Some church officials argue the only faithful option for Christians is to preserve the existing growth trajectory of the Supplemental Nutrition Assistance Program (SNAP). Dire prophecies by some church agencies that “devastating cuts” will “increase suffering” respond to a bill from the House of Representatives to restrict SNAP’s growth.
The “Circle of Protection” has assembled evangelicals, mainline Protestants and Catholics to oppose limits on food stamp growth.
On Sept. 19, the House of Representatives approved reducing SNAP increases over the next 10 years in a program that costs nearly $80 billion annually. Food stamp recipients have increased by 70 percent since 2008, with 47 million Americans, or about 15 percent of the nation, now getting food stamps.
“While IRD [the Institute on Religion and Democracy] takes no position on programs like SNAP, we do challenge church officials who speak as if the only way to live out Christian compassion is by endorsing unrestrained growth of government programs,” says IRD President Mark Tooley.
The IRD is an ecumencial alliance of U.S. Christians working to reform their churches’ social witness.
“These denominational agencies discount Christians who have a variety of views on agriculture and food assistance policy,” Tooley adds. “Church officials should be reluctant to endorse specific public policy proposals on issues of prudential judgment where Christians can disagree.
“Church opponents of restricting food stamp growth never quote St.
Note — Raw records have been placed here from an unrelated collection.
{"compound": "ZrNi8", "space_group": "I4/mmm", "method": "SevenNet-0 (machine-learned potential)", "formation energy [eV per atom]": -0.17}
{"compound": "Mg3Cd2Zn3S8", "space_group": "Pm", "system": "antimony substitutional on magnesium (site 3 of 3), 1 in 6", "method": "r²SCAN", "substitution energy [eV]": 4.97}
crystal & symmetry & case & functional & result & experiment \\
\hline
SrCaPBr & P4/mmm & - & HSE06 & theoretical band gap 0.5 eV & - \\
GaP & R-3m & - & LDA & lattice constant a 3.798 Å; length of lattice vector c 18.91 Å; ρ 4.247 g/cc; nearest-neighbor distance averaged over all atoms 2.273 Å; minimum nearest-neighbour distance 2.197 Å & GaP (cubic, F-43m): density 4.138 g/cm³ (300 K) \\
Al$_{4}$SiO$_{8}$ (001) surface & C2/m & d$_{slab}$ = 7.4 Å & SevenNet-0 (machine-learned potential) & specific surface energy 1.4 J/m^2 & - \\
zincblende gallium(III) nitride (110) surface & F-43m & d$_{slab}$ = 8.0 Å & BLYP & E$_{vac}$ − E$_{CBM}$ 4.2 eV & GaN (P63mc): electron affinity 4.1 eV (n-type) \\
Ge$_{4}$S$_{2}$SeTe & Pm & $\mathrm{Ga_{Ge}}$ (next to 2 S and 1 Se), 6.25% Ga doping & r2SCAN+rVV10 & lattice constant a 4.509 Å; lattice parameter b 3.778 Å; length of lattice vector c 10.98 Å; doped-site bond distance d$_{avg}$, averaged over the 3 nearest neighbours 2.687 Å; per-atom volume change ΔV/V$_{0}$ -1.254 % & - \\
CoNi (10-10) surface & R-3m & d$_{slab}$ = 4.2 Å & EAM (force field) & specific surface energy 2.1 J/m^2 & - \\
yttrium (Y) & - & (0001) thin film, film thickness ~11 Å & PBE & density of states N(E) averaged over approximately E$_{F}$ ± 0.2 eV 2.459 states/eV per atom & - \\
CoNi$_{2}$ (0001) surface & P-3m1 & d$_{slab}$ = 6.0 Å & r²SCAN & electron work function 4.7 eV & - \\
Mg$_{2}$SnSiN$_{4}$ & C2 & $\mathrm{Bi_{Sn}}$, site fraction 1/4 & SCAN & theoretical largest gap near E$_{F}$ 1.163 eV; theoretical energy separation between the highest filled and lowest empty states 0.361 eV & - \\
monoclinic gallium sesquisulfide (010) surface & - & d$_{slab}$ = 13.1 Å & PBE+D3(BJ) & ionization potential (IP) 6.0 eV & - \\
Mg$_{2}$CdHg$_{2}$S$_{5}$ & I-4m2 & - & PBE & theoretical band gap 1.0 eV & - \\
Hf3SiO8 & Cmmm & (010) surface, 9.9 Å film & BLYP & E$_{vac}$ − E$_{CBM}$ 4.8 eV & - \\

First-principles data

V3NiN in Pm-3m by MACE-MPA-0 (machine-learned potential) → V/N 11.6 Å3/atom
krypton (Kr) in Fm-3m, no. 225 by B3PW91 → theoretical direct gap Eg,dir 9.217 eV [experimental value: Kr (solid, Fm-3m): band gap = 11.61 eV]
MnAg2GeSe4 in I-42m, no. 121 by DFT-PBEsol → D(E) averaged from about 0.2 eV below to about 0.2 eV above EF 0.157 states/eV per atom, spin polarization ratio near the Fermi energy 33.67 %, isotropic shear modulus μ (Hill approximation) 13.99 GPa, Hill-averaged Young's modulus 38.79 GPa, C11 65.81 GPa, C12 51.60 GPa
Zn2CdSeTe2 in P3m1, no. 156, +1.5% [11-20] uniaxial strain, lateral dimensions fixed by WC → theoretical direct gap Eg,dir 0.221 eV
HfZrS2Te2, sheet, +1% uniaxial strain in its plane, at right angles to a shortest lattice vector by DFT-r2SCAN (remark: doubtful) → work function Φ 5.05 eV
MnSn2Te2F2 in P-4m2, no. 115 by DFT-r2SCAN → V/N 23.5 Å3/atom
ordered In0.25Ga0.75P0.25Sb0.75 in P3m1, no. 156 by r2SCAN-L → reflectance R at λ = 589 nm 40.74 %, refractive index at 589 nm 4.369, extinction coefficient at 589 nm 0.815, refractive index at 193 nm 0.826, extinction coefficient at 193 nm 2.290
Sc3Ga3WO12 in R3, on the lattice of Sc3In3WO12 by DFT-HSE06 → theoretical direct gap Eg,dir 4.785 eV
Zr2HfSe3Te2S in Cm, no. 8 by r2SCAN+D3(BJ) → V/N 27.5 Å3/atom
Sn2As2Te5 in P3m1, no. 156, ordered P3m1 structure with 21% unlike-atom pairs by rev-vdW-DF2 → D(E) averaged from about 0.4 eV below to about 0.4 eV above EF 0.212 states/eV per atom, E_rel (reference: P-3m1 ordering, 29% unlike pairs) 2.999 meV/atom
WIr in Cmmm, +3% shear strain between [001] and [100] by MGGAC → D(E) averaged from about 0.2 eV below to about 0.2 eV above EF 0.711 states/eV per atom, Fermi velocity averaged over the Fermi surface 4.029 10⁵ m/s
Co3PtCu4 in P2/m by MACE-MPA-0 (machine-learned potential) → V/N 12.2 Å3/atom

First-principles data

A (101)-oriented surface of tetragonal Co4Pt3 [I4/mmm] (7.9 Å thick) was studied in PBEsol, where its density of states within about 0.2 eV of the Fermi level equals 1.241 states/eV per atom, its spin polarisation near the Fermi level equals -56.29 % and its largest spin moment on one atom equals 2.009 μB.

Paul’s admonition: ‘The one who is unwilling to work shall not eat.’ The biblical view of compassion understands humans as moral beings, not just victims, who need not just assistance when afflicted, but also encouragement toward labor and discouragement away from dependency.
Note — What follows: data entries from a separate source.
DFT results

* CH3CH(CH3)NCHCNC(CH2)CH2 adsorbed on the Ni(111) surface: rev-vdW-DF2 shortest C–Ni bond length between adsorbate and surface 1.89 Å, shortest N–Ni bond length between adsorbate and surface 1.93 Å, longest C-C bond length in the adsorbate 1.53 Å, maximum C–N bond distance in the adsorbate 1.50 Å
* benzene adsorbed on bare NiSi(010), in the setting Pnma, whose b is the shortest axis, coverage 0.89 per nm², intact: r2SCAN+rVV10 (remark: the thin slab distorts; the surface is metastable, as it has a lower form) shortest bond from adsorbate C to surface Ni 2.10 Å, shortest bond from adsorbate C to surface Si 2.03 Å, largest C-C bond length change upon adsorption 0.127 Å, largest change in C-H bond length on adsorption 0.015 Å
* CH3 adsorbed at the bare (110) facet of NiAl, coverage 1.08 per nm², intact: r2SCAN+rVV10 shortest bond from adsorbate C to surface Ni 2.24 Å, shortest bond from adsorbate C to surface Al 2.16 Å, largest change in C-H bond length on adsorption 0.029 Å
* cyclo[C(CH2CH3)(SiCl3)CHCHCHCH] adsorbed on Ni-terminated δ-Ni2Si(100) (axes b < a < c): rev-vdW-DF2 shortest C–Ni bond length between adsorbate and surface 2.08 Å, longest C-C bond length in the adsorbate 1.53 Å, d(C–Si) in the adsorbate 1.94 Å, d(Si–Cl) in the adsorbate 2.06 Å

Simulation summary

Task: estimate the r2SCAN solubility by mass action in a pair-diffusion simulation result for 20 nm of Si with 4.6×10²⁰ cm⁻³ As on 1×10¹⁸ cm⁻³ In, after 0.035 s at 1200 °C.
Answer: surface concentration of electrically active dopant 16.5 10¹⁹ cm⁻³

According to LAK on r²SCAN geometries, an In atom (with a share of the trapped electrons; neighbours O at 2.08, 2.21, 2.29 and 2.58 Å; nearest metal Ga at 2.59 Å; 3.55 Å from the defect) at interstitial H (charge -1; as a hydroxyl; nearest metals Zn at 2.4 Å, Zn at 2.5 Å, Ga at 2.5 Å, Ga at 2.5 Å and In at 2.8 Å) in amorphous InGaZnO4 (remark: such values missed their lab check, which had only other elements; a learned potential made the glass; metals trap two of the electrons, and in HSE06 such forms are almost never as stable as charge +1) has a ¹¹⁵In quadrupole coupling C_Q (eQV_zz/h) of -488 MHz and an EFG asymmetry parameter η of 0.57.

| Crystal | Symmetry | Case | Theory | Remark | Result |
|---|---|---|---|---|---|
| K$_{2}$NbO$_{6}$Ta | C2 | N dopant on an O site (N$_\text{O}$) (site 1 of 5), 1 of 18 replaced | WC | - | M$_{tot}$ per cell 1 μB; maximum local spin moment 0.681 μB |
| TiMo3CN | Imm2 | - | PET-OMAD-S (machine-learned potential) | - | lowest ω$_{opt}$(Γ) (< 0 if imaginary) 157.6 cm⁻¹ |
| rock-salt AsSn | - | neutral Sn-on-As antisite (Sn$_\text{As}$), As-rich environment, 32 atoms per supercell | PBE+D3(BJ) | - | formation energy E$_{f}$ 0.66 eV |
| NiSi2 | Fm-3m | (110) surface, 9.6 Å film | revPBE | doubtful: it includes the strain energy of another functional's geometry | E$_{surf}$ 1.08 J/m2 |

olivine-type Mg2SiS4 in Pnma by r2SCAN → calculated density 2.44 g/cm^3, signed distance to the hull of all other phases (positive above) -45 meV atom⁻¹, cohesive energy per atom 4.16 eV/atom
Crystal  System  Method  Remark  Quadrupole coupling C_Q of ¹⁷O [MHz]
amorphous InGaZnO4 (cooled at 3 K/ps)  O atom (bonded to 1 In, 1 Ga and 2 Zn; 2.90 Å from the defect) at an O vacancy holding two H (charge 0; as two H on metals; the missing O was bonded to 2 In, 1 Ga and 1 Zn; nearest metals Ga at 1.7 Å, Zn at 2.0 Å, In at 2.2 Å, In at 2.6 Å and Zn at 3.3 Å)  LAK on r2SCAN geometries  such values missed their lab check; a learned potential made the glass  2.03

compound & symmetry & case & functional & remark & result \\
\hline
kononovite (NaMgSO$_{4}$F) & - & neutral antisite Mg on the S sublattice (Mg$_{S}$), 32-atom cell & N12 & - & onset of strong absorption (10 per μm) 7.851 eV; reflectance at 589 nm 3.401 %; refractive index at 589 nm 1.402; extinction coefficient at 589 nm 0.190; refractive index at 193 nm 1.689; extinction coefficient at 193 nm 0.056 \\
WNi2Co & Ama2 & - & RPA@r²SCAN & doubtful: it includes the strain energy of another functional's geometry & energy of formation 0.03 eV/atom \\
Bi2OS2 & C2/m & sheet, 1 layer & HSE06+D3 & - & ionization energy 5.84 eV \\
Co$_{2}$AuAgSn$_{4}$ & C2/m & - & MACE-MPA-0 (machine-learned potential) & - & elastic Debye temperature 241.5 K \\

“Welfare state religionists seem never to admit any ceiling to proper social spending and to fear any proposed limits to government programs as attacks on the poor. The ostensibly devastating ‘cuts’ to food stamps reportedly will only allow growth of 57 percent. Does gospel fidelity require doubling or tripling the spending instead? And why stop there?”
“In the view of many of these church officials, Jesus purportedly favors government’s constantly increasing control,” Tooley concludes. “Does He not affirm any brakes on state power or have no concern for unending welfare’s impact on the souls of individuals, communities and nations? Are these church food stamp enthusiasts never willing to consider alternatives to chronic dependency?”